This is all bogus including the above commit.

All CPU masks including cpu_online_mask and cpu_dying_mask are only
valid when the context is:

- A CPU hotplug callback

- Any other code which holds cpu_hotplug_lock read or write locked.

cpu_online_mask is special in that regard. It is also protected against
modification in any preemption disabled region, but that's a pure
implementation detail.

cpu_dying_mask is a random number generator w/o cpu_hotplug_lock being
held. And even with that lock held any cpumask operation on it is silly.
The mask is a core detail:

commit e40f74c535b8 "cpumask: Introduce DYING mask"

Introduce a cpumask that indicates (for each CPU) what direction the
CPU hotplug is currently going. Notably, it tracks rollbacks. Eg. when
an up fails and we do a roll-back down, it will accurately reflect the
direction.

It does not tell anything to a user which is not aware of the actual
hotplug state machine state.


The real reason for this percpu counter issue is how percpu counter
hotplug callbacks are implemented: They are asymmetric and at the
completely wrong place.

The above 8b57b11cca88 ("pcpcntrs: fix dying cpu summation race") was
done via XFS and without the courtesy of CC'ing the people who care
about the CPU hotplug core. The lenghty analysis of this commit is all
shiny, but fundamentally wrong. See above.

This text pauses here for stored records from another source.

Calculated properties

FeMnSSe (No. 160)
functional: HSEsol
largest on-site spin moment: 4.106 Bohr magnetons

K2Cr2MnO7 (No. 4)
functional: PBE+U
largest on-site spin moment: 4.530 Bohr magnetons

Ce2YScO6 (No. 156), at 8 GPa
functional: DFT (PBE)
largest on-site spin moment: 0.810 Bohr magnetons

layered Li2MnO3 (C2/m)
functional: LAK
remark: not the ground state
largest on-site spin moment: 2.880 Bohr magnetons
experiment: ordered moment 2.29 μB (monoclinic layered honeycomb, single crystal, for Mn, 10 K, single-crystal neutron diffraction)

NaMnP3O9 (No. 188)
functional: r2SCAN meta-GGA
largest on-site spin moment: 4.610 Bohr magnetons

In2MnFeO6 (No. 187), +1.12% shear strain between [0001] and [1-100]
functional: DFT-LDA
largest on-site spin moment: 4.072 Bohr magnetons

TiTa3O8 (P2/m)
functional: HSE06 hybrid DFT
largest on-site spin moment: 0.627 Bohr magnetons

In2NiF5 (Cmcm)
functional: PBE+U
largest on-site spin moment: 1.830 Bohr magnetons

rutile-type CoF2
functional: WC
largest on-site spin moment: 2.602 Bohr magnetons
experiment: ordered moment 2.57 μB (for Co, at a low temperature)

BaMnS3 (No. 194)
functional: HSE06 hybrid DFT
largest on-site spin moment: 3.291 Bohr magnetons

EuGa2Te4 (No. 66)
functional: PBE+U
largest on-site spin moment: 6.750 Bohr magnetons

NiBr2 (No. 164)
functional: HSE03
largest on-site spin moment: 1.583 Bohr magnetons
experiment: NiBr2 (R-3m): ordered moment 2 μB (for Ni)

AgVF5 (No. 62)
functional: r2SCAN meta-GGA
largest on-site spin moment: 0.970 Bohr magnetons

Gd2Fe17C (No. 12)
functional: PBE+U
largest on-site spin moment: 7.070 Bohr magnetons

MnSe (No. 36)
functional: r2SCAN meta-GGA
largest on-site spin moment: 4.266 Bohr magnetons

Cs4Rb2Cr2O7 (No. 14)
functional: r2SCAN meta-GGA
largest on-site spin moment: 1.800 Bohr magnetons

MnP-type FeAs (Pnma)
functional: DFT (PBEsol)
largest on-site spin moment: 0.908 Bohr magnetons
experiment: ordered moment 0.5 μB (MnP type, for Fe, double-helical magnetic order)

Eu6AgIn (P-6m2)
functional: DFT (PBEsol)
largest on-site spin moment: 7.048 Bohr magnetons

V3MoCu2O8 (No. 12)
functional: PBE+U
largest on-site spin moment: 1.860 Bohr magnetons

KNiF3 (No. 123)
functional: DFT (PBE)
largest on-site spin moment: 1.637 Bohr magnetons
experiment: KNiF3 (cubic, Pm-3m): ordered moment 2.2 μB (for Ni, 4.2 K)

ZnVF5 (C2/c)
functional: PBE+U
largest on-site spin moment: 1.900 Bohr magnetons

NiZrO3 (No. 161)
functional: revPBE
largest on-site spin moment: 1.470 Bohr magnetons

KCo4Ge2 (No. 140)
functional: DFT (PBE)
largest on-site spin moment: 1.340 Bohr magnetons

Mn3Sb4O6F6 (I-43m)
functional: r2SCAN meta-GGA
largest on-site spin moment: 4.590 Bohr magnetons

Li3Fe3TeO8 (No. 166), +1.6% uniaxial strain along [0001]
functional: r2SCAN+rVV10
largest on-site spin moment: 3.835 Bohr magnetons

TlCr3F10 (Fm-3m)
functional: PBE+U
largest on-site spin moment: 3.000 Bohr magnetons

MnCdCl4, two-dimensional (2D) nanosheet, on the lattice of MgCdCl4
functional: DFT (PBEsol)
largest on-site spin moment: 4.429 Bohr magnetons

TaW2ReSe8 (No. 25), -1.6% uniaxial strain along [001]
functional: DFT (PBE)
remark: doubtful
largest on-site spin moment: 0.000 Bohr magnetons

MnAl (Pm-3m), on the lattice of MnZn
functional: DFT (PBE)
largest on-site spin moment: 2.664 Bohr magnetons
experiment: unstrained MnAl (τ, P4/mmm): ordered moment 1.94 μB (for Mn)

MoReS3Se (No. 156), +3.6% biaxial strain in the (0001) plane, other dimensions held
functional: PBE+D3(BJ)
largest on-site spin moment: 0.429 Bohr magnetons
strain-induced change in total energy: 20.71 meV per atom
avg. in-plane stress (+ = tension): 4.817 GPa

ZnGeCrO4 (No. 62)
functional: r2SCAN meta-GGA
largest on-site spin moment: 3.710 Bohr magnetons

Ba4MnOs2O12 (No. 160)
functional: r2SCAN meta-GGA
largest on-site spin moment: 4.050 Bohr magnetons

I'm way too tired to come up with a proper fix for this mess, but I'm
going to stare at it tomorrow morning with brain awake.

Thanks,

tglx

2023-04-11 07:11:26

by Thomas Gleixner

[permalink] [raw]
Subject: Re: [PATCH v2 2/2] lib/percpu_counter: fix dying cpu compare race

On Mon, Apr 10 2023 at 22:53, Thomas Gleixner wrote:
> On Thu, Apr 06 2023 at 09:56, Ye Bin wrote:
> cpu_dying_mask is a random number generator w/o cpu_hotplug_lock being
> held. And even with that lock held any cpumask operation on it is silly.
> The mask is a core detail:
>
> commit e40f74c535b8 "cpumask: Introduce DYING mask"
>
> Introduce a cpumask that indicates (for each CPU) what direction the
> CPU hotplug is currently going. Notably, it tracks rollbacks. Eg. when
> an up fails and we do a roll-back down, it will accurately reflect the
> direction.
>
> It does not tell anything to a user which is not aware of the actual
> hotplug state machine state.

Even if the mask is most of the time stable, it's a total disaster
performance wise. The bits in cpu_dying_mask are sticky until the next
online operation.

So for a system which has SMT enabled in BIOS, but SMT is disabled on
the kernel command line or later via the sysfs knob, this means that the
loop in __percpu_counter_sum() will iterate over all shutdown SMT
siblings forever. IOW, it will touch nr_of_shutdown_cpus() cachelines
for absolutely zero reason.

The same applies for the proposed counter.

Thanks,

tglx